▶ [YOUR OBJECTIVE]: The answer must be one number: how many lines in the data below include the string "electrons".

________________________

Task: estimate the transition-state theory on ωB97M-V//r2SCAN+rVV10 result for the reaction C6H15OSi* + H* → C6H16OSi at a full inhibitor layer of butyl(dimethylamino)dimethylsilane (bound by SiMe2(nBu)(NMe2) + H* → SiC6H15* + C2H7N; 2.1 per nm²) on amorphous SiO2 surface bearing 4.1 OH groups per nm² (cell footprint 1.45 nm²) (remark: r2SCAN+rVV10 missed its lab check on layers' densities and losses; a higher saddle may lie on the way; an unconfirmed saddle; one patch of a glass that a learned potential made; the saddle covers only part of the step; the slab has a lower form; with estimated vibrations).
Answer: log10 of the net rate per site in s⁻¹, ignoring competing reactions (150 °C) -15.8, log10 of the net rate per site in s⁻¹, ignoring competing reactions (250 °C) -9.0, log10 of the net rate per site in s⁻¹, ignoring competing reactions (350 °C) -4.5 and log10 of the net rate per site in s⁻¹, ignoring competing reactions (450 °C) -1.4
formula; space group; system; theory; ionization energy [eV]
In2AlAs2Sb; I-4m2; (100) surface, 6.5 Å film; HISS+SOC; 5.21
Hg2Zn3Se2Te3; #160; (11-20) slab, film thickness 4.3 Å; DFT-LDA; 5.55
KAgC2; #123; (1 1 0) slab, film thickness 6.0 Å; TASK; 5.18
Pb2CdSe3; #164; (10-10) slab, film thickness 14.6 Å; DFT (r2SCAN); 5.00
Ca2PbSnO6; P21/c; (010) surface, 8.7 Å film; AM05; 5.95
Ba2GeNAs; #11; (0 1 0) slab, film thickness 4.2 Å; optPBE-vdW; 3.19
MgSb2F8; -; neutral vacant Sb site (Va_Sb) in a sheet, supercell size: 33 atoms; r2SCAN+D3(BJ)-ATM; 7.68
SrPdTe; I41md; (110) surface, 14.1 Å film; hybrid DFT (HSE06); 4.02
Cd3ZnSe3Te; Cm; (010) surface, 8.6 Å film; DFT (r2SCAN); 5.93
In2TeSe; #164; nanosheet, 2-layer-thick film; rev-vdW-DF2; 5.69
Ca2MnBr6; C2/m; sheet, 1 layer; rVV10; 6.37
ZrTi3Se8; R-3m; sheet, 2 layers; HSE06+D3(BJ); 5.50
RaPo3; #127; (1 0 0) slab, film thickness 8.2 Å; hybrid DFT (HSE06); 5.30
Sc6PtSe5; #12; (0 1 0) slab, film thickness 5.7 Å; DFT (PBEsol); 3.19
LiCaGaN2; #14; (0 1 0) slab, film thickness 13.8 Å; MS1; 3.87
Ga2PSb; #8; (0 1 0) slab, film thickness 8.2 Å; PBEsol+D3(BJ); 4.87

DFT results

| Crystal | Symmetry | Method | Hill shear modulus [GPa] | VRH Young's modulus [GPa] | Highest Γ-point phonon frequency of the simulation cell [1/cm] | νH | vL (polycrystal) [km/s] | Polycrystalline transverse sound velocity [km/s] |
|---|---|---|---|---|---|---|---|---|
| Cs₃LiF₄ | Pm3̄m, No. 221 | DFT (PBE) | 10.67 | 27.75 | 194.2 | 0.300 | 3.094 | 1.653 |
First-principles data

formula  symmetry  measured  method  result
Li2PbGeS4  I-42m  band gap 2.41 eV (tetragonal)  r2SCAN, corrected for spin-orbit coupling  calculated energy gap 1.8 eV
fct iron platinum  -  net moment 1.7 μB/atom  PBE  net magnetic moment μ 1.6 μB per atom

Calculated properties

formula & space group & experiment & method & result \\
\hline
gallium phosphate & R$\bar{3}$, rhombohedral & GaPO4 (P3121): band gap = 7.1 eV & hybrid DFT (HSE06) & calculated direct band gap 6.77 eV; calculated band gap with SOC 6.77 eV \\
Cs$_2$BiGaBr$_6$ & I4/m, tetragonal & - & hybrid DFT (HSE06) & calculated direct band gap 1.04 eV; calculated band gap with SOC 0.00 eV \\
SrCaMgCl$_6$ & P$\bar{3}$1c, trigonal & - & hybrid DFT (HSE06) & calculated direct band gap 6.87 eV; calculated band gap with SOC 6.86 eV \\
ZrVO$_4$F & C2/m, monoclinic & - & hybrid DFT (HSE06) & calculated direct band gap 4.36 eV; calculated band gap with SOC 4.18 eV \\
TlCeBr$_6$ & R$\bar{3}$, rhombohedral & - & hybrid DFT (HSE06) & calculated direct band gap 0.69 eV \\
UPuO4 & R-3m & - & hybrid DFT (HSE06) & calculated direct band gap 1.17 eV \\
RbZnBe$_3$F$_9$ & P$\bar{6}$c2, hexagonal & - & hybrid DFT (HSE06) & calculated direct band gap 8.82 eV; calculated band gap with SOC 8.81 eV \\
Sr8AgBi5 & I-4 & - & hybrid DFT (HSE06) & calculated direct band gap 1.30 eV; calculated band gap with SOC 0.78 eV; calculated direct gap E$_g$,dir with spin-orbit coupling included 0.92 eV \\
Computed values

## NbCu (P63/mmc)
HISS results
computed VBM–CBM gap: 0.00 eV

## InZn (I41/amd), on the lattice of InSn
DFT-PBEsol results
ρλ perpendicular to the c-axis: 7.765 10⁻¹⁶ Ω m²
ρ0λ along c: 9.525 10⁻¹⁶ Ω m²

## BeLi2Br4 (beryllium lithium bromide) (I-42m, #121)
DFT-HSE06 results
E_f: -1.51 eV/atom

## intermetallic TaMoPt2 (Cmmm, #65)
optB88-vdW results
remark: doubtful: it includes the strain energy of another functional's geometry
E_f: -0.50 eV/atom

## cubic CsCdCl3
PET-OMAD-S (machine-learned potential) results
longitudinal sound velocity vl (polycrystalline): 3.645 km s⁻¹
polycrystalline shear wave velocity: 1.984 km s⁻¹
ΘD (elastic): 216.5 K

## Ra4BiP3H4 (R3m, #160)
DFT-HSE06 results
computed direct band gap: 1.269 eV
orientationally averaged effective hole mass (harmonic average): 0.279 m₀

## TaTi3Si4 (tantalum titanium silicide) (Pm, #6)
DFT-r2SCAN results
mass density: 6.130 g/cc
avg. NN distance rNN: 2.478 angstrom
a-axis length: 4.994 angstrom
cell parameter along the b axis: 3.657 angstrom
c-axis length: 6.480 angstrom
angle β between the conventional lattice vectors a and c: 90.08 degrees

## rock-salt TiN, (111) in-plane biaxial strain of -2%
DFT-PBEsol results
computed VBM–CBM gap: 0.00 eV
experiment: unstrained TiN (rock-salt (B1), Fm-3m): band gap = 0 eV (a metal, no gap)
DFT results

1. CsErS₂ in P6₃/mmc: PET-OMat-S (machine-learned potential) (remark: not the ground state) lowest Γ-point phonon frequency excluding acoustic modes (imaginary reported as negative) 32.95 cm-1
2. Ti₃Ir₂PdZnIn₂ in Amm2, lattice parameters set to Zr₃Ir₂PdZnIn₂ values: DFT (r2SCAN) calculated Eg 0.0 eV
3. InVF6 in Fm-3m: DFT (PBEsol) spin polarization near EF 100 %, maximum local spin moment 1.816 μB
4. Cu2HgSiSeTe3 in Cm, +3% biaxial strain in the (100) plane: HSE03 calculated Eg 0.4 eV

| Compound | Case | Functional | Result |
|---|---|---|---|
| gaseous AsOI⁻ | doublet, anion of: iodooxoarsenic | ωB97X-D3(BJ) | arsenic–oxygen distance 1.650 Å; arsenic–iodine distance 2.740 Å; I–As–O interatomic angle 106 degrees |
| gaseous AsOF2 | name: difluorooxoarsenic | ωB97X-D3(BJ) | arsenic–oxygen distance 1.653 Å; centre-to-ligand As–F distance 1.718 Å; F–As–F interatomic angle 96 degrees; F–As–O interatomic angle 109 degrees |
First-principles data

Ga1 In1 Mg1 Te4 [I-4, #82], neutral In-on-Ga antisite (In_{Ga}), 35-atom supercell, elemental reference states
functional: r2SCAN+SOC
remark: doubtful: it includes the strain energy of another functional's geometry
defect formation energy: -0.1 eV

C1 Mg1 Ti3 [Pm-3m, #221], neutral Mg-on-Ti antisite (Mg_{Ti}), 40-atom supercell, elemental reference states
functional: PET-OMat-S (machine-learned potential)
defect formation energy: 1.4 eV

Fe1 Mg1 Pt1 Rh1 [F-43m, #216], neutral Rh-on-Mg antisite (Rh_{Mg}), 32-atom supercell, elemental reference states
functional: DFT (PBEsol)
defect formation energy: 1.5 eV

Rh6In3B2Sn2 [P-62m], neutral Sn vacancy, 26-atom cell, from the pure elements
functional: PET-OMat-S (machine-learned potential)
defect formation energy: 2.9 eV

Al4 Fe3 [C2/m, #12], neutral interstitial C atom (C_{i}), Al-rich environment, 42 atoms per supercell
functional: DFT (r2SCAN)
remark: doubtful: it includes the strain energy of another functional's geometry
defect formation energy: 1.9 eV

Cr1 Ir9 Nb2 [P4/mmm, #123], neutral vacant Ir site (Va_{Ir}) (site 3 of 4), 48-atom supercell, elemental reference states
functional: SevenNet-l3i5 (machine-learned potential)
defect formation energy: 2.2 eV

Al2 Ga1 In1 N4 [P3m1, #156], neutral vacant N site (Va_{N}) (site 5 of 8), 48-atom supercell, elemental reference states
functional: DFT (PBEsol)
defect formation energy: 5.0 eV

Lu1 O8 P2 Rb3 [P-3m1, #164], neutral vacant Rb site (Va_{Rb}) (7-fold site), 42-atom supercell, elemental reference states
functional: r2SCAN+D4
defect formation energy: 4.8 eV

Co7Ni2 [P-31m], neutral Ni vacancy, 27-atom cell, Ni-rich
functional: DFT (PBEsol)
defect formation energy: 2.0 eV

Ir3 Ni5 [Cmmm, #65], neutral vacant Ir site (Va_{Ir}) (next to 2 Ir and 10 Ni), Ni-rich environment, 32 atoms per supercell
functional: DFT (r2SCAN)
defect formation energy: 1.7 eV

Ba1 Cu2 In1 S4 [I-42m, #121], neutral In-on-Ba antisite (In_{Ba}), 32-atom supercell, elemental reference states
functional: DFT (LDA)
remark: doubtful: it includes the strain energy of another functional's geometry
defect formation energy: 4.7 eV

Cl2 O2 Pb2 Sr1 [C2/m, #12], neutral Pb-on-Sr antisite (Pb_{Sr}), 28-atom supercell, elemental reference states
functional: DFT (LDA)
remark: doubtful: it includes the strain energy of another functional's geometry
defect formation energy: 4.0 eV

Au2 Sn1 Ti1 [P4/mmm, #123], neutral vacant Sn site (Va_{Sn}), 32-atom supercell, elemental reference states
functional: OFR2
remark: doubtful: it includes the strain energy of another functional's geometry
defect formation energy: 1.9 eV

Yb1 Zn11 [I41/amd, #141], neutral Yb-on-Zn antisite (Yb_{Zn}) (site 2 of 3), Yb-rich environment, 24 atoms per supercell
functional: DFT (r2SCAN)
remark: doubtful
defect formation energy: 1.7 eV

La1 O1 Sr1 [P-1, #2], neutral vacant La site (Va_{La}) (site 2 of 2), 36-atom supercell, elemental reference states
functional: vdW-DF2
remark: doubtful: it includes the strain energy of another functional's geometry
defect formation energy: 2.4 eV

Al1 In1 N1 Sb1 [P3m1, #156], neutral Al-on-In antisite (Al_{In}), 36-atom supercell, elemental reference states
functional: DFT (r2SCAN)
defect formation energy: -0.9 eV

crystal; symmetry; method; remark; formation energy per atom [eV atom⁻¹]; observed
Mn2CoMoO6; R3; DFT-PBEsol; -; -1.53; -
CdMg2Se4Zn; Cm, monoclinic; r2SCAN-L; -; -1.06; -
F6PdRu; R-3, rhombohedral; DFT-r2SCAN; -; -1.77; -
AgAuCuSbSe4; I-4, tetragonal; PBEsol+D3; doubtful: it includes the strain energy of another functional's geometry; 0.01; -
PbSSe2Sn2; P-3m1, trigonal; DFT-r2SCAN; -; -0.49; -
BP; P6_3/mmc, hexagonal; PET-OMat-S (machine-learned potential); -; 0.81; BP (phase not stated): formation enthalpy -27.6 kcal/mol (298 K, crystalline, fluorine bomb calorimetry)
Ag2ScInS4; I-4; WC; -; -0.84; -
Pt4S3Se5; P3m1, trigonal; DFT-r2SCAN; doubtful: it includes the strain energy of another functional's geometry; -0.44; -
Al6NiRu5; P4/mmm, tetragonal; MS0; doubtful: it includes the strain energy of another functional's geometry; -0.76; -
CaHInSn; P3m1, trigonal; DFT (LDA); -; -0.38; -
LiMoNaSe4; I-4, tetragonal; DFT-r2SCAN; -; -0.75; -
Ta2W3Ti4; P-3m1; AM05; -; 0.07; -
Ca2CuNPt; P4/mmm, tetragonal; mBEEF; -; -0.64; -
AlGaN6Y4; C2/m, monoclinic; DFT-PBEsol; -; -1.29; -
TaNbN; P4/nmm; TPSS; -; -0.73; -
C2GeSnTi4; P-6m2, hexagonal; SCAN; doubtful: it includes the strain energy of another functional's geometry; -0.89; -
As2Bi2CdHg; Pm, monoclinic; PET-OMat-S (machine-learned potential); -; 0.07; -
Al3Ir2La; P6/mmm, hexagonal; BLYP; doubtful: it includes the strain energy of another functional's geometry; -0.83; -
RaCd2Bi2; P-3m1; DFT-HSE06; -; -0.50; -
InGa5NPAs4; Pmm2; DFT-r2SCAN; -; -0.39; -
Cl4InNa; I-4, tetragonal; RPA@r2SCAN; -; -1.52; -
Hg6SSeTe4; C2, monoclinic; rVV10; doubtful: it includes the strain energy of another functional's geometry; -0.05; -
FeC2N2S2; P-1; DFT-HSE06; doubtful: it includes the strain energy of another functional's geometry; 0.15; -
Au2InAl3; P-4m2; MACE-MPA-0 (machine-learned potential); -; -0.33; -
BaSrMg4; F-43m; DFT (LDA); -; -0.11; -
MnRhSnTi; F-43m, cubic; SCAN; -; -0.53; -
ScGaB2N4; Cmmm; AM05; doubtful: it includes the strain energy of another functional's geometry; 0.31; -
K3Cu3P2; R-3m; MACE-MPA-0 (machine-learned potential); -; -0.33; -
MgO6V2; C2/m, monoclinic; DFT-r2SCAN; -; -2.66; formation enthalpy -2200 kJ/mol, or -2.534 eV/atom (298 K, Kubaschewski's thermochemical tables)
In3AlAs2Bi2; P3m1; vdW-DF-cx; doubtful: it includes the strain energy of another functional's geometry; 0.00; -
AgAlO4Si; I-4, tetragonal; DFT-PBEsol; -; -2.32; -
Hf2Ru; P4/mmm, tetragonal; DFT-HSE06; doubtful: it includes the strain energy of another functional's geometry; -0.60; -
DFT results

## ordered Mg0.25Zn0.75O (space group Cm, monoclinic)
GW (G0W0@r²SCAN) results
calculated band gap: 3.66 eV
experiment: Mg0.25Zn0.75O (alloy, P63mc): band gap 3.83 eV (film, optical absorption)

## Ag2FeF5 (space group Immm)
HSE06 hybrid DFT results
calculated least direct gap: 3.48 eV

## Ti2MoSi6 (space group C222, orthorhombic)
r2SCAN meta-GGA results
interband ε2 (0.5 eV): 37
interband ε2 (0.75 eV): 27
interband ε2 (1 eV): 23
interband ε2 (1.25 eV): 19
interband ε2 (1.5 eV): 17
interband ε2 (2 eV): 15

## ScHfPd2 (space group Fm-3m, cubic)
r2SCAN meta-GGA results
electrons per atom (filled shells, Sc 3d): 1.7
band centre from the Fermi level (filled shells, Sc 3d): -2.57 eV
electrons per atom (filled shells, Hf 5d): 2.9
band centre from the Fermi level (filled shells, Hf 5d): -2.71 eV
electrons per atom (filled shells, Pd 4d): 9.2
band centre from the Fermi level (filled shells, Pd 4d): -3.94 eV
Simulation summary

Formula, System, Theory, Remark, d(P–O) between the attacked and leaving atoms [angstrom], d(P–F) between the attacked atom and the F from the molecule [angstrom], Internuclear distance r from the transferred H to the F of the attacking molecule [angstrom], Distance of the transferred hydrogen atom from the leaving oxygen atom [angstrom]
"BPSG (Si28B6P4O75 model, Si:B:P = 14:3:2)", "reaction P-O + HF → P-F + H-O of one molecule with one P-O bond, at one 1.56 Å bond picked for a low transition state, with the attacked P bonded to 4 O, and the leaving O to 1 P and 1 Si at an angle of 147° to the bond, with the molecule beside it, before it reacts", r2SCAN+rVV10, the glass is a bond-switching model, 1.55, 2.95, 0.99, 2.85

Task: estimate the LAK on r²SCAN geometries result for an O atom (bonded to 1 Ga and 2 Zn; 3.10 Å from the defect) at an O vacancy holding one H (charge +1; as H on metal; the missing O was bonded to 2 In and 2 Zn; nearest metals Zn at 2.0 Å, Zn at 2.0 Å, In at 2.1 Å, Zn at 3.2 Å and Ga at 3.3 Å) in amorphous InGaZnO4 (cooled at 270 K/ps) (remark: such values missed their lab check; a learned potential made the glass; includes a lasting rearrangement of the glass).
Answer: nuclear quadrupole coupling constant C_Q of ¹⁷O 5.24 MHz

________________________

▶ [RESULT BELOW]: 3